Costs of war mount in Europe as inflation soars and growth sags

 

Bloomberg

The economic damage from the war in Ukraine is worsening across Europe as already-record inflation soars further and Germany faces a danger of recession because of its dependence on Russian energy.
President Vladimir Putin’s invasion has sapped euro-area confidence and sent consumer-price expectations to their highest level since records began in 1985.
In Spain, inflation surged by almost 10% in March — the most in nearly four decades — while advisers to Chancellor Olaf Scholz slashed Germany’s growth outlook and said there could be a contraction if natural gas supplies are shut off.
“The longer the war lasts, the greater the costs are likely to be,” European Central Bank President Christine Lagarde said Wednesday in Cyprus. She reiterated that any increases in record-low interest rates will be gradual, describing “significant risks to growth” and “considerable uncertainty” over the economic outlook.
ECB officials have dismissed talk of stagflation, saying expansion in the 19-member euro zone will still top 2% even in their “severe” scenario for 2022. But the latest data show increasing traction for the forces that would produce such an outcome. What’s more, several policy makers are pushing for a rate hike this year that could weigh on output.
Slovakia’s Peter Kazimir on Wednesday joined a growing group of policy makers saying a rate increase in 2022 is possible. A day earlier, Austria’s Robert Holzmann — one of the Governing Council’s leading hawks — backed two quarter-point moves by year-end.
At its March meeting, the ECB indicated that its primary focus is on tackling inflation that’s almost three times the 2% official target.
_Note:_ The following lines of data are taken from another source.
Estimates for ideal, clean interfaces

Compound; Theory; Remark; Work of separation [J m-2]
Pnma LaGaO3(001) on P63/m PrBr3(10-11); ML-predicted r2SCAN+rVV10; -; 0.79
LiI(100) (Fm3̄m)/BaSnO₃(110) (Pm3̄m) stack; ML-predicted r2SCAN+rVV10; -; 0.86
NiMnSb(100) (F4̄3m)/KNdTe₂(101̄4) (R3̄m) stack; ML-predicted r2SCAN+rVV10; this method failed a lab check: work of separation; 1.18
RuAl(100) (Pm3̄m)/NbB₂(101̄1) (P6/mmm) stack; ML-predicted r2SCAN+rVV10; -; 5.05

Machine-learning estimates, not calculations

Crystal & System & Theory & Pairing energy for Be$_{\mathrm{Hf}}$[2−] + W$_{\mathrm{Hf}}$[−] → (Be$_{\mathrm{Hf}}$-W$_{\mathrm{Hf}}$)[3−] (energy cost of separating the pair) [eV] \\
\hline
monoclinic hafnium(IV) oxide & complex of a Be atom occupying a Hf lattice site and a W atom occupying a Hf lattice site & ML-estimated HSE & -0.21 \\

Rough figures, taken from calculations and perturbed at random

{"compound": "wurtzite GaN", "system": "nearest-neighbour configuration of C on the N sublattice and the C-on-N substitution", "method": "approximate HSE06", "charge-neutral pair binding energy [eV]": 0.59}
{"compound": "diamond (C)", "system": "complex of S occupying one C site and an interstitial C atom at nearest-neighbour separation", "method": "approximate HSE06", "binding energy (positive if they attract) (S_C(+2) + C_i(0) → S_C–C_i(+2)) [eV]": 0.96}
{"compound": "alpha-Al2O3", "space_group": "R-3c", "system": "complex of Cl at a site normally held by O and an empty Al lattice site at nearest-neighbour separation", "method": "approximate HSE06", "remark": "Cl_O–v_Al(+2) can rearrange into a lower defect; Cl_O–v_Al can rearrange into a lower defect; the host may rearrange around v_Al(+1); v_Al can rearrange into a lower defect", "binding energy (positive if they attract) (Cl_O(+1) + v_Al(+1) → Cl_O–v_Al(+2)) [eV]": 3.15}
{"compound": "zinc-blende GaAs", "space_group": "F-43m", "system": "nearest-neighbour pair of the Mg-on-Ga substitution and S occupying one As site", "method": "approximate HSE06", "binding energy (positive if they attract) (Fermi level at the conduction band's bottom) [eV]": 0.85}
{"compound": "wurtzite ZnO", "space_group": "P63mc", "system": "Cl_O substitutional defect and Cu substituting for Zn on neighbouring sites", "method": "approximate HSE06", "association energy for Cl_O(+1) + Cu_Zn(0) + e⁻ → Cl_O–Cu_Zn(0) [eV]": 1.16}
{"compound": "HfZrO4", "space_group": "Pc", "system": "complex of N in place of one O atom and Ti substituting for Hf, an ordered alloy", "method": "approximate HSE06", "binding energy of the +1 complex [eV]": 0.7}
{"compound": "bulk 2H-WS2", "system": "nearest-neighbour configuration of the S vacancy and the Nb-on-W substitution", "method": "approximate HSE06", "complex binding energy with E_F at the conduction band's bottom [eV]": -0.53}
{"compound": "α-quartz SiO2", "space_group": "P3221", "system": "complex of a Mg_Si substitution and a Cu interstitial", "method": "approximate HSE06", "remark": "Mg_Si–Cu_i(0) can rearrange into a lower defect; Mg_Si–Cu_i can rearrange into a lower defect", "binding energy (positive if they attract) (Mg_Si(-1) + Cu_i(+1) → Mg_Si–Cu_i(0)) [eV]": 3.71}
{"compound": "monoclinic HfO2", "system": "single F atom replacing O and a single La atom replacing Hf on neighbouring sites", "method": "approximate HSE06", "binding energy (positive if they attract) (F_O(+1) + La_Hf(0) → F_O–La_Hf(+1)) [eV]": 0.7}
{"compound": "h-BN", "system": "Be on B's site next to C on N's site", "method": "approximate HSE06", "binding energy in the neutral charge state [eV]": 1.06}
{"compound": "bixbyite In2O3", "system": "V_In-H_i complex", "method": "approximate HSE06", "neutral complex dissociation energy [eV]": 2.4}
{"compound": "wurtzite AlN", "space_group": "P63mc", "system": "H_i-N_i complex", "method": "approximate HSE06", "energy lowering upon pairing, H_i(+1) + N_i(+1) → H_i–N_i(+2) [eV]": -0.26}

Investors are looking carefully at prices, reacting to Wednesday’s unexpectedly large jump in Spain by bringing forward bets on the central bank’s deposit rate returning to zero to October from December.
Germany will release March inflation data, with figures already out from individual states signalling another overshoot on the national level. In Lithuania, a preliminary reading showed prices shot up by 15.6% this month.
Everything will feed through to Friday’s inflation number from the euro zone, where analysts predict a new record in the single currency’s history. Looking ahead, energy costs, food prices and persistent bottlenecks “are likely to take inflation higher,” according to Lagarde.
“The best way that monetary policy can navigate this uncertainty is to emphasize the principles of optionality, gradualism and flexibility,” she said.
Some policy makers are calling for record-low borrowing costs to be lifted this year, with money markets bringing forward bets on the deposit rate being raised to zero by two months to October in the wake of the Spanish data.
Spain is poised to be among Europe’s worst-hit economies by the energy shock unleashed by the war, with JPMorgan last week slashing its 2022 economic-growth forecast to 4.2% from 6%.
Soaring fuel costs have prompted truckers in Spain to extend protests into a third week — despite a government offer to grant 1 billion euros ($1.1 billion) of direct aid to the industry.